### Description of the task
For each statement, answer yes or no depending on whether the news report on South Africa's bond sell-off agrees with it, and quote the report's exact deciding words. 1. Foreign investors are the largest holders of South African government bonds. 2. South African pension funds have increased their holdings in local government bonds. 3. Offshore investors bought back bonds after the Reserve Bank said it would fight the proposal in court.

* Row over central bank adds to uncertainty
* New mining rules also spook investors
* Some investors bearish on South Africa
JOHANNESBURG/LONDON, June 21 (Reuters) - A row over central bank independence could worsen South Africa's bond sell-off after foreign investors last week dumped the biggest amount of the country's securities in nearly five months over new ownership rules for mining companies.
Any erosion of central bank independence is likely to spook investors even more.
Foreigners were net sellers of local bonds last week, dumping 2.2 billion rand ($169 million) worth of debt, the biggest weekly sell-off since early February, Johannesburg Stock Exchange data showed.
Offshore investors then sold 1.1 billion rand in bonds on Monday, after the idea of changing the central bank's mandate was floated, buying back 1.5 billion rand worth on Tuesday when the Reserve Bank said it would fight the proposal in court.
South African pension funds have already cut their holdings in local government bonds to the lowest level in nearly 4-1/2 years because of political turbulence in the country.
But yield-hungry foreign investors -- who are the largest holders of South African government bonds -- have been more resilient so far.
This is partly because South Africa is in the Citi WGBI index, followed by many funds, and local debt is rated investment grade by two major agencies. If it lost that rating over central bank independence, up to $10 billion could flow out, analysts have estimated.
S&P Global Ratings has already warned South Africa that its rating could be cut deeper if the government meddles with the central bank.
The dispute -- triggered by Public Protector Busi Mkhwebane recommending that the Reserve Bank's mandate of maintaining currency and price stability be changed so that it can focus on economic growth -- could hardly have come at a worse time.
South Africa has just sunk into recession, had its credit rating downgraded, and is echoing to calls for President Jacob Zuma to resign, which he shows no sign of doing so.
John Peta, Old Mutual Global Investors head of emerging market debt, said his firm bought South African debt after a March cabinet shake-up that sent yields higher. But it had now cut back on the ongoing political noise and as yields fall.
"No previous government in South Africa has even hinted at (changing the central bank mandate) and Zuma's people now doing it is pretty disconcerting," Peta said. "So if they do make more noise in that direction certainly the market will take notice
Morgan Stanley analysts said they believe investors are too optimistic about a resolution on the uncertainty.
"We are bearish on South Africa," the analysts wrote in a note, adding: "We believe that the main factors supporting the currency and bonds attractive real bond yields and a gradually improving terms of trade will start to lose importance gradually as evidence grows that recent political changes continue to have negative macroeconomic consequences."
Investors were already shaken in late March when Zuma dismissed respected finance minister Pravin Gordhan, triggering credit ratings downgrades to "junk" status.

### Data records
First-principles data

With r²SCAN, we obtain for C trapped at a vacancy of Al in CuAl2 (I4/mcm) (remark: not checked against measurements) a log10 of the vacancies per host atom needed to trap half of the C (100 °C) of -4.1, a log10 of the vacancies per host atom needed to trap half of the C (400 °C) of -2.7 and a log10 of the vacancies per host atom needed to trap half of the C (800 °C) of -2.0.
| Compound | Symmetry | System | Theory | Result |
|---|---|---|---|---|
| α-Al2O3 | - | silicon atom occupying an aluminum lattice site (Si_Al), C3-symmetric defect with net charge -1 | RPBE at r2SCAN's lattice | mean separation of the defect's silicon atom from 3 neighbouring oxygen atoms 1.730 angstrom |
| m-HfO2 | - | copper–silicon complex (Cu_i–Si_Hf), C1-symmetric defect with net charge -1 | RPBE at r2SCAN's lattice | mean separation of the defect's silicon atom from 3 neighbouring oxygen atoms 1.712 angstrom |
| ZnGaInO4 | P2/m | silicon–nitrogen complex (Si_Ga–N_O), Ga and Zn arranged in rows, defect of C1 symmetry in the 0 charge state | RPBE at r2SCAN's lattice | mean separation of the defect's silicon atom from 3 neighbouring oxygen atoms 1.681 angstrom; nitrogen–silicon bond distance in the defect center 1.703 angstrom |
| formula | symmetry | functional | result |
|---|---|---|---|
| cubic MoNb | Pm-3m, no. 221 | DFT-r2SCAN | Im ε_inter at ħω = 3 eV 21; Im ε_inter at ħω = 5 eV 21 |
| orthorhombic Zn6Ni6Sc | Immm, no. 71 | DFT-r2SCAN | Im ε_inter at ħω = 0.5 eV 91; Im ε_inter at ħω = 0.75 eV 49; Im ε_inter at ħω = 1 eV 46; Im ε_inter at ħω = 1.25 eV 40; Im ε_inter at ħω = 1.5 eV 28; Im ε_inter at ħω = 2 eV 16 |
| Y2SeBr2 | R-3m | r2SCAN+rVV10 | Im ε_inter at ħω = 3 eV 0.41; Im ε_inter at ħω = 5 eV 1.1 |
| hexagonal Bi2In6Rh | P-62m, no. 189 | r2SCAN+rVV10 | Im ε_inter at ħω = 3 eV 15; Im ε_inter at ħω = 5 eV 4.1 |
| rhombohedral Ga4Pd2NiY | R-3m, no. 166 | DFT-r2SCAN | Im ε_inter at ħω = 0.5 eV 56; Im ε_inter at ħω = 0.75 eV 46; Im ε_inter at ħω = 1 eV 32; Im ε_inter at ħω = 1.25 eV 21; Im ε_inter at ħω = 1.5 eV 14; Im ε_inter at ħω = 2 eV 13 |
| triclinic C20H28AuS6 | P-1, no. 2 | r2SCAN+rVV10 | Im ε_inter at ħω = 0.5 eV 0.00; Im ε_inter at ħω = 0.75 eV 2.7; Im ε_inter at ħω = 1 eV 3.4; Im ε_inter at ħω = 1.25 eV 0.28; Im ε_inter at ħω = 1.5 eV 0.49; Im ε_inter at ħω = 2 eV 0.08 |
| trigonal Be2EuP2 | P-3m1, no. 164 | DFT-r2SCAN | Im ε_inter at ħω = 3 eV 5.9; Im ε_inter at ħω = 5 eV 10 |
| orthorhombic Ga5Pd3Ca2 | Ibam, no. 72 | DFT-r2SCAN | Im ε_inter at ħω = 3 eV 8.0; Im ε_inter at ħω = 5 eV 6.5 |
| cubic NbMgSrBaO6 | F-43m, no. 216 | DFT-r2SCAN | Im ε_inter at ħω = 0.5 eV 7.7; Im ε_inter at ħω = 0.75 eV 3.5; Im ε_inter at ħω = 1 eV 1.1; Im ε_inter at ħω = 1.25 eV 0.63; Im ε_inter at ħω = 1.5 eV 0.42; Im ε_inter at ħω = 2 eV 0.08 |
| BaAuAl2Sn | I4mm | DFT-r2SCAN | Im ε_inter at ħω = 0.5 eV 69; Im ε_inter at ħω = 0.75 eV 42; Im ε_inter at ħω = 1 eV 20; Im ε_inter at ħω = 1.25 eV 17; Im ε_inter at ħω = 1.5 eV 16; Im ε_inter at ħω = 2 eV 28 |
| Pd6Au2Ga | P42/mnm | DFT-r2SCAN | Im ε_inter at ħω = 3 eV 10; Im ε_inter at ħω = 5 eV 5.5 |
| orthorhombic In3Y2Si | Pmm2, no. 25 | DFT-r2SCAN | Im ε_inter at ħω = 3 eV 15; Im ε_inter at ħω = 5 eV 6.7 |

Computed values

| crystal | space group | system | method | volume [Å³ per atom] | expt. |
|---|---|---|---|---|---|
| Al4B4Sb5As3 | P3m1 | - | DFT (PBE) | 21.8 | - |
| rhombohedral Sc3PTe7 | R3m, no. 160 | external pressure of 4 GPa | PET-MAD-S 1.6 (machine-learned potential) | 28.8 | - |
| rhombohedral AgTaP2 | R-3m, no. 166 | external pressure of 2.5 GPa | SevenNet-0 (machine-learned potential) | 17.6 | - |
| trigonal TaSnPtS6 | P3m1, no. 156 | external pressure of 3 GPa | rev-vdW-DF2 | 19.1 | - |
| PbSb2O6-type strontium metaantimonate | - | -1.5% equibiaxial strain in (0001) | PBE+D3(BJ) | 14.8 | unstrained SrSb2O6 (P-31m): volume = 14.35 Å³/atom (294 K, diffraction) |
| 2H delafossite AuAlO2 | - | - | PET-OMAD-S (machine-learned potential) | 11.1 | - |
| orthorhombic InAlPSb | Pmm2, no. 25 | uniaxial strain ∥ [001]: +2.4% | PBEsol+D3(BJ) | 26.3 | - |
| tetragonal niobium dioxide bromide | P4/mmm, no. 123 | - | MACE-MPA-0 (machine-learned potential) | 20.5 | - |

### Result below
1. Yes: "who are the largest holders of South African government bonds"
2. No: "South African pension funds have already cut their holdings in local government bonds to the lowest level in nearly 4-1/2 years"
3. Yes: "buying back 1.5 billion rand worth on Tuesday when the Reserve Bank said it would fight the proposal in court"